§ **TEXT**
★ ★ ★

SIGNIFICANCE AND USE
5.1 Electron multipliers are commonly used in pulse-counting mode to detect ions from magnetic sector mass spectrometers. The electronics used to amplify, detect and count pulses from the electron multipliers always have a characteristic time interval after the detection of a pulse, during which no other pulses can be counted. This characteristic time interval is known as the “dead time.” The dead time has the effect of reducing the measured count rate compared with the “true” count rate.  
5.2 In order to measure count rates accurately over the entire dynamic range of a pulse counting detector, such as an electron multiplier, the dead time of the entire pulse counting system must be well known. Accurate count rate measurement forms the basis of isotopic ratio measurements as well as elemental abundance determinations.  
5.3 The procedure described herein has been successfully used to determine the dead time of counting systems on SIMS instruments.6 The accurate determination of the dead time by this method has been a key component of precision isotopic ratio measurements made by SIMS.
SCOPE
1.1 This practice provides the Secondary Ion Mass Spectrometry (SIMS) analyst with a method for determining the dead time of the pulse-counting detection systems on the instrument. This practice also allows the analyst to determine whether the apparent dead time is independent of count rate.  
1.2 This practice is applicable to most types of mass spectrometers that have pulse-counting detectors.  
1.3 This practice does not describe methods for precise or accurate isotopic ratio measurements.  
1.4 This practice does not describe methods for the proper operation of pulse counting systems and detectors for mass spectrometry.  
1.5 This standard does not purport to address all of the safety concerns, if any, associated with its use. It is the responsibility of the user of this standard to establish appropriate safety, health, and environmental practices and determine the applicability of regulatory limitations prior to use.

★ ★ ★

Using the text on dead time in SIMS pulse-counting systems, answer the following:
1. What effect does the dead time have on the measured count rate?
2. To which mass spectrometers is the practice applicable?
3. Who is responsible for establishing appropriate safety, health, and environmental practices?

★ ★ ★

Computed values

Mg2SeTe(11-20) surface (P3m1, no. 156), 8.8 Å film by HSE06 → theoretical band gap E_g 3.41 eV
CaGa3Ru2(1 1 0) surface (Cmcm, no. 63), 6.0 Å film by r2SCAN+SOC → theoretical band gap E_g 0.00 eV
CoRu3(10-10) surface (P6_3/mmc, no. 194), 13.7 Å film by PBEsol → theoretical band gap E_g 0.00 eV
LaAgZn2 (Pnma), (001) surface, 15.3 Å film by HISS → theoretical band gap E_g 0.00 eV
CaCl2SSr (P2/m, no. 10) by vdW-DF2 → theoretical band gap E_g 3.54 eV
MgZrPd2 (Fm-3m), (110) surface, 6.9 Å film by HSE06 → theoretical band gap E_g 0.00 eV
IrZn8(1 0 0) surface (I4/mmm, no. 139), 4.1 Å film by HISS → theoretical band gap E_g 0.00 eV
Cu2In2Sn (C2/c, no. 15) by HSEsol → theoretical band gap E_g 0.00 eV
AgBiSr2(1 1 0) surface (Fm-3m, no. 225), 14.0 Å film by optB86b-vdW → theoretical band gap E_g 0.00 eV
AlCuTe2 (Pm, no. 6), sheet, 3 layers by r2SCAN+D3(BJ)+SOC → theoretical band gap E_g 1.12 eV; vs measured: bulk AlCuTe2 (I-42d): band gap 2.06 eV
GaPd2Pt3(0 1 0) surface (C2/m, no. 12), 12.5 Å film by HISS → theoretical band gap E_g 0.00 eV
Rh4MnNiSe12 (P-1) by PBEsol → theoretical band gap E_g 0.00 eV
Rb2MgFeH6 (P-3m1), (11-20) surface, 11.9 Å film by HSE12s → theoretical band gap E_g 2.87 eV
Ca2Ga6Y, (10-10) film, about 13 Å thick ({11-20} on the underlying hexagonal axes) by TASK → theoretical band gap E_g 0.00 eV
Cs2InCrI6 (Fm-3m), (110) surface, 8.3 Å film by HSE06 (remark: not the ground state) → theoretical band gap E_g 1.86 eV
Pb5SSe2Te2(1 0 0) surface (Imm2, no. 44), 8.8 Å film by PBEsol → theoretical band gap E_g 0.57 eV
La2PPd6(0001) surface (R-3m, no. 166), 22.6 Å film by HISS → theoretical band gap E_g 0.00 eV
Sc4Rh2CuZn (R-3m) by r2SCAN+rVV10 → theoretical band gap E_g 0.00 eV
CsCl-type AlY(1 1 0) surface, 12.6 Å film by HSEsol → theoretical band gap E_g 0.00 eV
BeNaP(1 0 0) surface (P4/nmm, no. 129), 7.5 Å film by N12-SX → theoretical band gap E_g 1.97 eV
Cs2LiSb(0 1 0) surface (Cmcm, no. 63), 17.5 Å film by HISS → theoretical band gap E_g 0.83 eV
C3HfSi2 (Imm2, no. 44) by HISS → theoretical band gap E_g 1.61 eV
B2MoNi(0 1 0) surface (P2_1/m, no. 11), 9.1 Å film by PBEsol → theoretical band gap E_g 0.00 eV
Ba2PtSi(0 1 0) surface (Amm2, no. 38), 7.5 Å film by r2SCAN → theoretical band gap E_g 0.00 eV
F8Ge2Sn (C2/m, no. 12), sheet, 3 layers by r2SCAN+rVV10+SOC → theoretical band gap E_g 3.94 eV
SrCaO2 (P4/mmm), (110) surface, 12.4 Å film by HSE06 → theoretical band gap E_g 3.65 eV
Hf5N4 (I4/m) by HSEsol → theoretical band gap E_g 0.00 eV
Ti3Co5Al2 (P4/mmm) by PBEsol → theoretical band gap E_g 0.00 eV
Al6Ni(10-10) surface (R-3, no. 148), 10.5 Å film by HSE06 → theoretical band gap E_g 0.00 eV
Ge (I4/mmm) by mBJ → theoretical band gap E_g 0.32 eV
Ag5MgSr(1 0 0) surface (I-4m2, no. 119), 7.2 Å film by PBEsol → theoretical band gap E_g 0.00 eV
CaLaRh2Sn4 (P-1, no. 2) by r2SCAN → theoretical band gap E_g 0.00 eV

★ ★ ★

§ **OUTPUT FOR THIS TASK**
1. It reduces the measured count rate compared with the "true" count rate.
2. Most types of mass spectrometers that have pulse-counting detectors.
3. The user of the standard.